Processing of Bi-2212 and Nb$_3$Sn studied in situ by high energy synchrotron diffraction and micro-tomography

Next generation superconducting wires have been studied to obtain more information on the evolution of phase growth, crystallite size and strain state during wire processing. The high energy scattering beam line ID15 at the European Synchrotron Radiation Facility provides a very high flux of high energy photons for very fast in situ X-ray diffraction and micro-tomography studies of Bi-2212/Ag and Nb$_3$S/Cu wire samples. The typical wire processing conditions could be imitated in the X-ray transparent furnace at ID15 for diffraction and tomography studies. Efficient data analysis is mandatory in order to handle the very fast data acquisition rate. For this purpose an Excel-VBA based program was developed that allows a semi-automated fitting and tracking of peaks with pre-set constraints. With this method, more than one thousand diffraction patterns have been analysed to extract d-spacing, peak intensity and peak width values. X ray absorption micro tomograms were recorded simultaneously with the X-ray diffraction patterns during Bi-2212 processing in order to monitor microstructural changes.
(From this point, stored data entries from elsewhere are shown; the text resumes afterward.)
Computed values

hexagonal La3CuGeS7 (space group P63) by HSE -> calculated smallest direct gap 2.92 eV; vs observed: band gap 2.57 eV (hexagonal, approximate value)
chalcopyrite-type silver iron sulfide by r²SCAN -> cell volume per atom 21 Å³ per atom; vs observed: volume 20.04 Å³/atom (diffraction)
monoclinic CuZr3Te6 (space group P21/m) by GGA-PBEsol -> E_form -0.8 eV/atom
InBr (space group Pm-3m) by r²SCAN+rVV10 -> E_form -0.7 eV/atom; vs observed: InBr (Cmcm): formation enthalpy -175.3 kJ/mol, or -0.9084 eV/atom (298.15 K)
monoclinic cadmium orthotellurate by r²SCAN -> ρ 7.42 g/cm^3, energy above the convex hull of competing phases 10 meV per atom, atomisation energy per atom 3.56 eV/atom
trigonal Mg3CdTa2O9 (space group P3c1), gap: G0W0 by the Bethe-Salpeter equation (on r²SCAN's bands, from G0W0's gap) -> calculated energy of the lowest optically active exciton (with E_g from G0W0) 5.78 eV
Cd5Te4Cl2 (space group R3m) by r²SCAN+rVV10 (remark: or more) -> hole effective mass in the heaviest direction 50 m₀
orthorhombic ThOs2SiC (space group Cmcm) by r²SCAN -> hyperbolic window width ΔE 0.00 eV, chroma 2, lightness L* 73, redness (a*) 2, b* 0.00, lowest of the three principal plasma energies 1.91 eV
K3(NO2)2I (space group C2/m) by r²SCAN -> ρ 2.37 g/cm^3, energy above the convex hull of competing phases 22 meV per atom, atomisation energy per atom 3.57 eV/atom
tetragonal CaCd2In (space group P4/mmm) by GGA-PBEsol -> cell volume per atom 24 Å³ per atom
monoclinic (HF)(NF3) (space group P21) by the Bethe-Salpeter equation for an X-ray absorption spectrum (on r²SCAN's bands) -> X-ray absorption cross section at the first maximum of the nitrogen K edge from the Bethe–Salpeter equation 25.255 Mb
orthorhombic Hf2Ni3Bi3 (space group Imm2) by LDA -> magnetization M 0.0 μ_B/atom
Rb2(NO2)Cl (space group Cm) by HSE06+D3 -> E_form -1.4 eV/atom
tetragonal LiCa2CuSb4 (space group P-4m2) by r²SCAN+rVV10, from the optical spectrum -> intraband plasma energy ħω_p 4.96 eV
tetragonal BaB2S4 (space group I422) by r²SCAN -> mean sound velocity (Debye average) 2.89 km/s, maximum sound velocity over all directions 6.92 km/s, minimum sound velocity over all directions 2.09 km/s, acoustic impedance Z (polycrystal) 15.4 MRayl, Cahill minimum thermal conductivity κ_min at room temperature 0.68 W/(m K)
Na3InO2F2 (space group R-3m), temperature: 300 by Boltzmann equation in PET-MAD (on a structure that the potential relaxed and DFT didn't) -> average lattice thermal conductivity at room temperature from the Boltzmann transport equation with a machine-learned potential 7.70 W/(m K), κ_L along the highest-κ_L direction (BTE, MLIP, 300 K) 10.60 W/(m K), smallest principal value of the MLIP-based BTE lattice thermal conductivity tensor at room temperature 1.80 W/(m K), ratio of largest to smallest principal lattice thermal conductivity at room temperature from the phonon Boltzmann equation with a machine-learnt potential 5.96, Tr(κ_L)/3 of the isotope-pure crystal at room temperature from the phonon Boltzmann equation with an ML interatomic potential 7.70 W/(m K), phonon ⟨Γ/ω⟩ at room temperature (MLIP, BTE) 2.4 %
Computed values

According to PBEsol+DMFT, Zr4Ir3Co (Pm) has a largest long-lived d-shell local moment in the paramagnetic state of 0.153 μB, a largest unscreened (instantaneous) d-shell local moment of 1.437 μB and a QP mass enhancement of 1.080.
At the DFT-PBEsol level, the (001) surface of Ba2Sr8Mg (C2/m) (8.7 Å film) shows a calculated bandgap energy of 0.00 eV.
At the DFT-PBEsol level, the (100) surface plane of tetragonal Na3CoO2 (sodium cobalt oxide) (P42/mnm, #136) (d_slab = 4.6 Å) shows an ionization energy of 2.19 eV.
At the DFT (LDA) level, the orthorhombic Pb$_{2}$MgSSe$_{2}$ (100) surface (Imm2, No. 44) (4.1-Å-thick slab) shows an electron affinity of 3.29 eV.
According to HSE06+D3(BJ), P replacing Se (PSe) (site 3 of 4) in triclinic Ga$_{8}$Te$_{3}$Se$_{4}$S (P1, No. 1) (1 out of 8) (remark: doubtful) has a M$_{tot}$ per cell of 0.500 μB and a largest single-site spin moment (m$_{max}$) of 0.124 μB.
At the DFT-r2SCAN level, monoclinic K$_{4}$Tl$_{3}$CsS$_{4}$ (Pm, No. 6) shows a formation enthalpy of -0.95 eV per atom.
According to DFT-r2SCAN, Ga replacing Cd (GaCd) in rhombohedral ordered Cd$_{0.25}$Zn$_{0.75}$Te (R3m, No. 160) (1 out of 4) has an a-axis length of 4.383 Å, a c lattice constant of 43.49 Å, an average distance from the impurity site to the 4 nearest atoms of 2.756 Å and a relative change in volume per atom of -0.108 %.
According to ωB97X, a neutral O vacancy (VO) (site 2 of 4) in monoclinic ScLiAs$_{2}$O$_{7}$ (C2, No. 5) (calculated in a cell of 33 atoms) has a calculated widest band gap in the vicinity of the Fermi level of 10.05 eV and a calculated E$_{LUMO}$ − E$_{HOMO}$ of 10.05 eV.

The influence of temperatures up to 900 °C and oxygen partial pressure on the Ag–Bi–Sr–Ca–Cu–O system in Bi-2212/Ag wires has been studied in situ. Inert gas and oxygen partial pressures of P$_{O2}$ = 0.21 and 21 bar have been used as process gas. Without oxygen in the process gas, no Bi-2212 reformation is possible after the liquid state. Too much oxygen restrains the Bi 2212 crystal stability, making it melt already at 650 °C and preventing Bi-2212 recrystallisation during cool-down. The Bi-2212 filament size has no significant influence on the Bi-2212 decomposition and formation temperatures, but it strongly influences the Bi-2212 texture formation, as seen from the Bi-2212 diffraction peak intensity ratios. The Nb$_3$S formation in Powder-In-Tube and Restacked-Rod-Process type wires has been compared by X-ray diffraction measurements during identical wire heat treatments.